→ ABOUT THIS TASK
Use the court opinion excerpt on Textron's workpapers to answer these questions.
(a) Who wrote the notes and memoranda that the district court found among the "backup materials"?
(b) What do the documents explain, beyond the numbers used to compute a total reserve?
(c) Whose power does the excerpt say would be significantly expanded by exposing such documentation to discovery?

→ DOCUMENT EXTRACT
These concerns are even more clearly implicated in this
case because the majority's decision will remove protection for
Textron's "backup materials" as well as its actual workpapers. The
district court found that these materials included "notes and
-37-
memoranda written by Textron's in-house tax attorneys reflecting
their opinions as to which items should be included on the
spreadsheet and the hazard of litigation percentage that should
apply to each item." United States v. Textron Inc., 507 F. Supp.
2d 138, 143 (D.R.I. 2007). Thus, these documents thus go beyond the
numbers used to compute a total reserve. Rather, they explain the
legal rationale underpinning Textron's views of its litigation
chances. The majority fails to acknowledge this subtlety, explain
why it views such documents as required by regulatory rules, or
explain why such mental impressions should go unprotected. Exposing
such documentation to discovery is a significant expansion of the
IRS's power and will likely reveal information far beyond the basic
numbers that the IRS could discover through production of Textron's
auditor's workpapers.

→ DATASET CONTENT
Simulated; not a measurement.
{"formula": "Pb3Ti2O7", "space_group": "I4/mmm", "property": "dielectric response", "method": {"name": "r²SCAN perturbation theory, at 0 K", "program": "dft", "known_error": "In our tests of r²SCAN on salts of Pb or Bi, without spin–orbit coupling, no electronic permittivity under 10 was compared with a measurement."}, "notes": ["The indices and the reflectance, at normal incidence, hold well below the gap and above the vibrations, and the polarisability is by Clausius and Mossotti's relation. A single permittivity is a mean over directions, and the single index and the reflectance follow from the mean electronic permittivity. The principal indices are listed lowest first, and the birefringence is their spread.", "Tensors have x along a and y in the plane of a and b, and a Born tensor is that of the atom at its site's listed position, with a row for each direction of the field. An element's sites are numbered in the structure's order.", "The listed frequencies are harmonic, at Γ and transverse, with each degenerate set given once, and a negative one is imaginary. Stability away from Γ wasn't calculated.", "The remaining notes are on the crystal's structure and ground state.", "The gap in r²SCAN is typically 20 to 30% too narrow, by our tests."], "values": {"static_permittivity": null, "electronic_permittivity": 7.39, "ionic_permittivity": null, "refractive_index": 2.72, "principal_refractive_indices": [2.677, 2.739, 2.739], "birefringence": 0.062, "reflectance_below_the_gap": 0.214, "electronic_polarisability_Å3_per_formula_unit": 25.9, "static_permittivity_tensor": null, "electronic_permittivity_tensor": [[7.5, 0, 0], [0, 7.5, 0], [0, 0, 7.17]], "born_charges_e": [{"site": "Pb1", "mean": 3.85, "tensor": [[3.95, 0, 0], [0, 3.95, 0], [0, 0, 3.63]]}, {"site": "Pb2", "mean": 3.81, "tensor": [[3.66, 0, 0], [0, 3.66, 0], [0, 0, 4.12]]}, {"site": "Ti", "mean": 6.58, "tensor": [[6.81, 0, 0], [0, 6.81, 0], [0, 0, 6.11]]}, {"site": "O1", "mean": -3.61, "tensor": [[-2.72, 0, 0], [0, -2.72, 0], [0, 0, -5.39]]}, {"site": "O2", "mean": -3.43, "tensor": [[-2.8, 0, 0], [0, -2.8, 0], [0, 0, -4.7]]}, {"site": "O3", "mean": -3.54, "tensor": [[-5.67, 0, 0], [0, -2.62, 0], [0, 0, -2.33]]}], "infrared_active_frequencies_cm-1": [-138, -32, -17, 103, 131, 201, 258, 258, 456, 498, 630], "permittivity_that_each_adds": null, "other_optical_frequencies_cm-1": [-100, 75, 91, 126, 214, 217, 265, 281, 440, 487, 557], "highest_polar_longitudinal_frequency_cm-1": 645}, "structure": {"cell": {"a": 3.923, "c": 20.747}, "sites": [["Pb", "2a", 0, 0, 0], ["Pb", "4e", 0, 0, 0.1857], ["Ti", "4e", 0, 0, 0.4034], ["O", "2b", 0, 0, 0.5], ["O", "4e", 0, 0, 0.3096], ["O", "8g", 0, 0.5, 0.0958]], "relaxed_in": "r²SCAN", "starting_structure": "a calculated one from the Alexandria database"}, "ground_state": {"method": "r²SCAN", "program": "dft", "energy_above_hull_meV_per_atom": 67, "magnetic_order": "none"}, "notes_on_the_results": {"notes": ["The static permittivity is too unsure to count as a result. A vibration at Γ is imaginary, at 138i cm⁻¹, so in r²SCAN the crystal would distort, unless zero-point motion or heat holds it. The ions' response holds only at a minimum. Moving the atoms along the vibration at 138i cm⁻¹ would lower the space group to Imm2 or Fmm2, or further, depending on how its components are combined. From the electrons and the real vibrations alone, the static permittivity would be 29.6 in the plane of a and b and 28.2 along c, with a mean of 29.2.", "The lowest optical vibration's kinetic energy is 86% O and 11% Pb, and the highest one's 99% O.", "By site, the lowest vibration's kinetic energy is 41% O3, 30% O2 and 15% O1.", "The structure's symmetry forbids piezoelectricity."]}, "run_times": {"this_property": ["r²SCAN DFPT Γ-point phonons, permittivity and Born charges with their ground state (12 atoms, 100 k-points, further k-points of its own for the field's response): 32 s on 16 vCPUs (AMD EPYC)."]}}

→ TASK RESULT
(a) Textron's in-house tax attorneys
(b) The legal rationale underpinning Textron's views of its litigation chances
(c) The IRS's